Getting introspective during two years of isolation, Steven Spielberg explored the roots of his infatuation with movies in the touching “The Fabelmans,” and Alejandro Iñárritu returned to Mexico to question his chosen vocation in the bloated “Bardo: False Chronicle of a Handful of Truths.” But the most evocative of the semi-autobiographical films to come out this year is Sam Mendes’ “Empire of Light.”
While “Empire of Light” doesn’t deal with filmmaking per se, it does explore the way that movies seep into your consciousness and the alchemy that can happen watching and being near them. The film is set mostly around the idealized theater of Mendes’ youth, the Empire, in a coastal town in the South of England, and the odd group of characters who work there and form a family of sorts. The film isn’t taken strictly taken from his experience but draws on the music and the pop culture of the late ’70s and early ’80s and the uneasy political climate that was important to Mendes in his formative years.
The central character, Hilary (Olivia Colman), who works selling candy and running the theater, is not your usual movie heroine. Middle-aged and struggling to function and keep her tenuous hold on reality despite recurring mental illness, she is drawn from Mendes’s rocky experience with his unstable mother. With her open smile and inherent likability, Colman brilliantly rides the waves of emotions when her demons overtake her life. By turns rebellious and sweet, she is prone to venting at inappropriate times such as when she exposes her bosses’ (Colin Firth) sexual harassment in public at a gala film premiere. Colman’s uncanny ability to swing from lightness to the dark side in a flash, which is probably how it happens in real life, makes her character totally convincing and sympathetic.
Her latest challenge comes into her life when young Stephen (Michael Ward) walks in the door of the Empire to join the staff. As a young black man trying to find his way in the world, he’s as much of an outsider as Hillary, which explains their unlikely attraction. For a while they’re able to soothe and comfort each other.
As the parade of great films of the period come and go from the theater—“All that Jazz,” “Raging Bull,” “Stir Crazy,” “Rocky,” “Gregory’s Girl,” “Chariots of Fire”—the drama of real life plays out. Stephen is captivated by the post-punk sound of The English Beat and the black and white exuberance of The Specials, as Mendes no doubt was. But instead of a filmmaker, Stephen has his sights on becoming an architect if he can get into college and survive the hostile racism of Thatcher’s England.
Mendes attempts to juggle a lot of big themes and bring the threads together. It doesn’t always work but enough does to make the film poignant and glorious to look at. The Empire theatre is an old-fashioned art deco movie palace put together by production designer Mark Tildesley from the skeleton of a former cinema and ballroom exterior attached to a seaside funfair. The murals on the ceiling, sweeping staircases and sculptures on the wall make one long for the days when going to the movies was a memorable event. And the great Roger Deakins’ (“Bladerunner 2049,” “No Country for Old Men”) cinematography captures the nostalgia and faded glory of that time and place.

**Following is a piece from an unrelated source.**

{"step": "CH3CCC(CH3)O* → CH3CCC(CH3)O(g)", "times": "3", "rev-vdW-DF2": [4.94, 4.94, -32.3, -23.1, -16.8], "r²SCAN+rVV10": [5.38, 5.38, -37.0, -27.0, -20.0], "optB88-vdW": [4.81, 4.81, -30.8, -22.0, -15.7], "RPBE": [3.3, 3.3, -14.8, -8.7, -4.5], "log10_prefactor": 20.3}, {"step": "Mo* → Mo(s)", "reaction_energy_eV": {"rev-vdW-DF2": -1.12, "r²SCAN+rVV10": -1.18, "optB88-vdW": -1.03, "RPBE": -0.99}}]}, {"dose": "chd", "sum": "4 chd(g) + 3 H* + 3 O* → 7/2 cyclo[CH2CH2CH2CH2CHCH](g) + 3 CO(g)", "steps": [{"step": "chd(g) → chd*", "times": "4", "rev-vdW-DF2": [-2.67, 0.0, 5.0, 4.9, 4.9], "r²SCAN+rVV10": [-3.04, 0.0, 5.0, 4.9, 4.9], "optB88-vdW": [-2.45, 0.0, 5.0, 4.9, 4.9], "RPBE": [-1.0, 0.0, 5.0, 4.9, 4.9]}, {"step": "chd* → cyclo[CH2CHCHCHCHCH]* + H*", "times": "1/2", "rev-vdW-DF2": [-0.6, 0.24, 11.7, 12.0, 12.2], "r²SCAN+rVV10": [-0.64, 0.27, 11.3, 11.7, 11.9], "optB88-vdW": [-0.58, 0.27, 11.3, 11.7, 11.9], "RPBE": [-0.53, 0.29, 11.2, 11.5, 11.8], "bonds_at_the_saddle": "C–H 1.52 Å", "log10_prefactor": 14.1}, {"step": "cyclo[CH2CHCHCHCHCH]* → C6H6* + H*", "times": "1/2", "rev-vdW-DF2": [-0.84, 0.1, 12.9, 13.0, 13.0], "r²SCAN+rVV10": [-0.87, 0.12, 12.7, 12.8, 12.9], "optB88-vdW": [-0.87, 0.12, 12.7, 12.8, 12.9], "RPBE": [-0.83, 0.11, 12.8, 12.9, 12.9], "bonds_at_the_saddle": "C–H 1.43 Å", "log10_prefactor": 13.8}, {"step": "C6H6* → cyclo[CCHCHCHCHCH]* + H*", "times": "1/2", "rev-vdW-DF2": [0.11, 0.86, 5.6, 6.9, 7.9], "r²SCAN+rVV10": [0.07, 0.93, 4.8, 6.3, 7.4], "optB88-vdW": [0.21, 0.89, 5.2, 6.7, 7.7], "RPBE": [0.23, 0.91, 5.0, 6.5, 7.5], "bonds_at_the_saddle": "C–H 1.68 Å", "log10_prefactor": 14.5}, {"step": "cyclo[CCHCHCHCHCH]* → cyclo[CCCHCHCHCH]* + H*", "times": "1/2", "rev-vdW-DF2": [-0.33, 0.86, 5.5, 6.9, 7.9], "r²SCAN+rVV10": [-0.38, 0.88, 5.2, 6.7, 7.7], "optB88-vdW": [-0.47, 0.9, 5.0, 6.5, 7.5], "RPBE": [-0.77, 0.9, 5.0, 6.5, 7.5], "bonds_at_the_saddle": "C–H 1.52 Å", "log10_prefactor": 14.4}, {"step": "cyclo[CCCHCHCHCH]* → CCHCHCHCHC*", "times": "1/2", "rev-vdW-DF2": [-0.53, 0.82, 4.4, 5.8, 6.8], "r²SCAN+rVV10": [-0.64, 0.83, 4.4, 5.8, 6.8], "optB88-vdW": [-0.37, 0.97, 2.9, 4.5, 5.7], "RPBE": [-0.07, 1.25, -0.1, 2.0, 3.6], "bonds_at_the_saddle": "C–C 1.96 Å", "log10_prefactor": 13.0}, {"step": "CCHCHCHCHC* → CHCHCHC* + CHC*", "times": "1/2", "rev-vdW-DF2": [-0.89, 0.53, 8.2, 9.1, 9.7], "r²SCAN+rVV10": [-1.02, 0.49, 8.6, 9.4, 10.0], "optB88-vdW": [-0.87, 0.58, 7.6, 8.6, 9.3], "RPBE": [-0.9, 0.58, 7.6, 8.6, 9.3], "bonds_at_the_saddle": "C–C 1.91 Å", "log10_prefactor": 13.7}, {"step": "CHCHCHC* → CCHCHC* + H*", "times": "1/2", "rev-vdW-DF2": [-0.3, 0.65, 7.5, 8.5, 9.2], "r²SCAN+rVV10": [-0.38, 0.66, 7.4, 8.4, 9.2], "optB88-vdW": [-0.29, 0.7, 7.0, 8.1, 8.9], "RPBE": [-0.31, 0.66, 7.4, 8.4, 9.2], "bonds_at_the_saddle": "C–H 1.52 Å", "log10_prefactor": 14.2}, {"step": "CCHCHC* → CCHCC* + H*", "times": "1/2", "rev-vdW-DF2": [-0.01, 0.96, 3.9, 5.5, 6.6], "r²SCAN+rVV10": [-0.05, 1.0, 3.5, 5.1, 6.3], "optB88-vdW": [0.05, 1.04, 3.0, 4.8, 6.0], "RPBE": [0.08, 1.05, 2.9, 4.7, 5.9], "bonds_at_the_saddle": "C–H 1.43 Å", "log10_prefactor": 13.9}, {"step": "CCHCC* → CHC* + C2*", "times": "1/2", "rev-vdW-DF2": [-1.02, 0.3, 10.0, 10.5, 10.9], "r²SCAN+rVV10": [-1.19, 0.23, 10.7, 11.1, 11.3], "optB88-vdW": [-1.03, 0.34, 9.6, 10.2, 10.6], "RPBE": [-1.01, 0.37, 9.2, 9.9, 10.3], "bonds_at_the_saddle": "C–C 1.83 Å", "log10_prefactor": 13.1}, {"step": "CHC* → C2* + H*", "rev-vdW-DF2": [-0.15, 1.0, 3.8, 5.5, 6.6], "r²SCAN+rVV10": [-0.21, 1.02, 3.6, 5.3, 6.5], "optB88-vdW": [-0.14, 1.05, 3.3, 5.1, 6.3], "RPBE": [-0.1, 1.05, 3.3, 5.0, 6.3], "bonds_at_the_saddle": "C–H 1.39 Å", "log10_prefactor": 14.3}, {"step": "chd* + H* → cyclo[CH2CH2CH2CHCHCH]*", "times": "7/2", "rev-vdW-DF2": [0.47, 0.78, 4.4, 5.9, 7.0], "r²SCAN+rVV10": [0.57, 0.9, 3.1, 4.9, 6.1], "optB88-vdW": [0.38, 0.76, 4.6, 6.1, 7.1], "RPBE": [0.27, 0.71, 5.1, 6.5, 7.5], "bonds_at_the_saddle": "C–H 1.50 Å", "log10_prefactor": 12.8}, {"step": "cyclo[CH2CH2CH2CHCHCH]* + H* → cyclo[CH2CH2CH2CH2CHCH]*", "times": "7/2", "rev-vdW-DF2": [0.54, 0.75, 4.8, 6.3, 7.3], "r²SCAN+rVV10": [0.61, 0.85, 3.8, 5.4, 6.6], "optB88-vdW": [0.49, 0.73, 5.0, 6.4, 7.5], "RPBE": [0.31, 0.63, 6.1, 7.4, 8.2], "bonds_at_the_saddle": "C–H 1.55 Å", "log10_prefactor": 12.9}, {"step": "cyclo[CH2CH2CH2CH2CHCH]* → cyclo[CH2CH2CH2CH2CHCH](g)", "times": "7/2", "rev-vdW-DF2": [1.74, 1.74, -1.2, 2.1, 4.3], "r²SCAN+rVV10": [2.01, 2.01, -4.1, -0.3, 2.4], "optB88-vdW": [1.63, 1.63, 0.0, 3.1, 5.2], "RPBE": [0.34, 0.34, 13.0, 13.1, 13.1], "log10_prefactor": 17.4}, {"step": "C2* → 2 C*", "times": "3/2", "rev-vdW-DF2": [0.13, 1.78, -5.2, -2.0, 0.3], "r²SCAN+rVV10": [0.1, 1.82, -5.6, -2.3, 0.1], "optB88-vdW": [0.21, 1.78, -5.1, -1.9, 0.4], "RPBE": [0.35, 1.74, -4.7, -1.5, 0.7], "bonds_at_the_saddle": "C–C 2.06 Å", "log10_prefactor": 13.7}, {"step": "C* + O* → CO*", "times": "3", "rev-vdW-DF2": [1.73, 2.56, -13.8, -9.0, -5.7], "r²SCAN+rVV10": [1.88, 2.79, -16.1, -11.0, -7.4], "optB88-vdW": [1.71, 2.54, -13.5, -8.8, -5.5], "RPBE": [1.4, 2.42, -12.3, -7.8, -4.7], "bonds_at_the_saddle": "C–O 1.88 Å", "log10_prefactor": 13.5}, {"step": "CO* → CO(g)", "times": "3", "rev-vdW-DF2": [1.97, 1.97, -4.7, -1.1, 1.4], "r²SCAN+rVV10": [2.17, 2.17, -6.7, -2.8, -0.1], "optB88-vdW": [1.91, 1.91, -4.0, -0.5, 1.8], "RPBE": [1.45, 1.45, 0.9, 3.5, 5.3], "log10_prefactor": 16.2}]}]}, "competing_reactions": {"fastest_steps_of_each_reactant_and_ligand": {"Mo(acac)3*": [{"step": "Mo(acac)3* → Mo(CH3C(O)CC(CH3)O)(acac)2* + H*", "values": "as above"}, {"step": "Mo(acac)3* → Mo(acac)2* + acac*", "rev-vdW-DF2": [-1.11, 1.02, 2.2, 4.1, 5.5], "r²SCAN+rVV10": [-1.04, 1.27, -0.5, 1.9, 3.6], "optB88-vdW": [-0.97, 0.94, 3.1, 4.8, 6.1], "RPBE": [-0.5, 1.58, -3.8, -0.8, 1.3], "bonds_at_the_saddle": "Mo–C 3.53 Å", "log10_prefactor": 13.1}, {"step": "Mo(acac)3* + H* → Mo(acac)2* + Hacac*", "note": "Its top is the highest of several saddles.", "rev-vdW-DF2": [0.12, 2.19, -9.1, -4.9, -2.0], "r²SCAN+rVV10": [0.25, 2.52, -12.6, -7.9, -4.5], "optB88-vdW": [0.39, 2.14, -8.6, -4.5, -1.7], "RPBE": [0.76, 2.05, -7.6, -3.7, -1.0], "bonds_at_the_saddle": "Mo–O 2.43 Å, O–H 1.30 Å", "log10_prefactor": 14.3}, {"step": "Mo(acac)3* → Mo(acac)3(g)",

Mendes’ way into the era and the broken people who populate it goes through the Empire theater and scenes in the projection booth with operator Toby Jones are so visceral you can smell the fumes of the burning carbon arcs that light the projectors and the well-oiled gears that keep them moving. The light pouring out of the machine and splashing the screen with images offers an escape from the toil and trouble of daily life during a rough patch. Movies got Mendes through it and he hopes they will do the same for you.